To: B. J. Barron who wrote (7584)6/1/1999 9:20:00 AM
From: OldAIMGuy  Read Replies (1) | Respond to of 18928
 
Hi BJ, My personal M.O. is to look more for stocks with great long term potential and let AIM handle the "risk management" of the investment while that potential unfolds. All stocks seem to have over-sold and over-bought periods. AIM is very happy to take advantage of these times. However, it's still the core holding that is very important to me for long term capital appreciation.

It was the fact that after a while I got reasonably good at picking stocks for long term that led me to the need for the "vealie" and other slight modifications to pure AIM. Those things were found to be necessary during long term bull phases of the market. As pointed out here in this thread, sometimes we also have long term bear phases, as well. AIM's strategy is quite conservative and should help even during those bleak times.

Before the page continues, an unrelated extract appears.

Cu4O3 (space group I41/amd), neutral Cu vacancy (2-fold site), 28-atom cell, Cu-rich by PBEsol (remark: doubtful: it includes the strain energy of another functional's geometry) => ΔE_f 0.9 eV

Even at a market bottom, stocks seem to bounce around quite a lot. Since AIM's always selling shares on a LIFO profit basis, we should be able to generate some profitable trades even when the market stinks. Then when the market psychology improves we get to enjoy selling all the extra shares that were accumulated during the down period.

I imagine that you will suffer a bit of stomach turbulance as we all have when your AIM selections have their first bad period. It takes understanding the long term value in our investments to understand the value of buying extra shares when they are out of favor. Many here have made it through that first down cycle and survived to tell about it, so when it comes, watch how they handle it.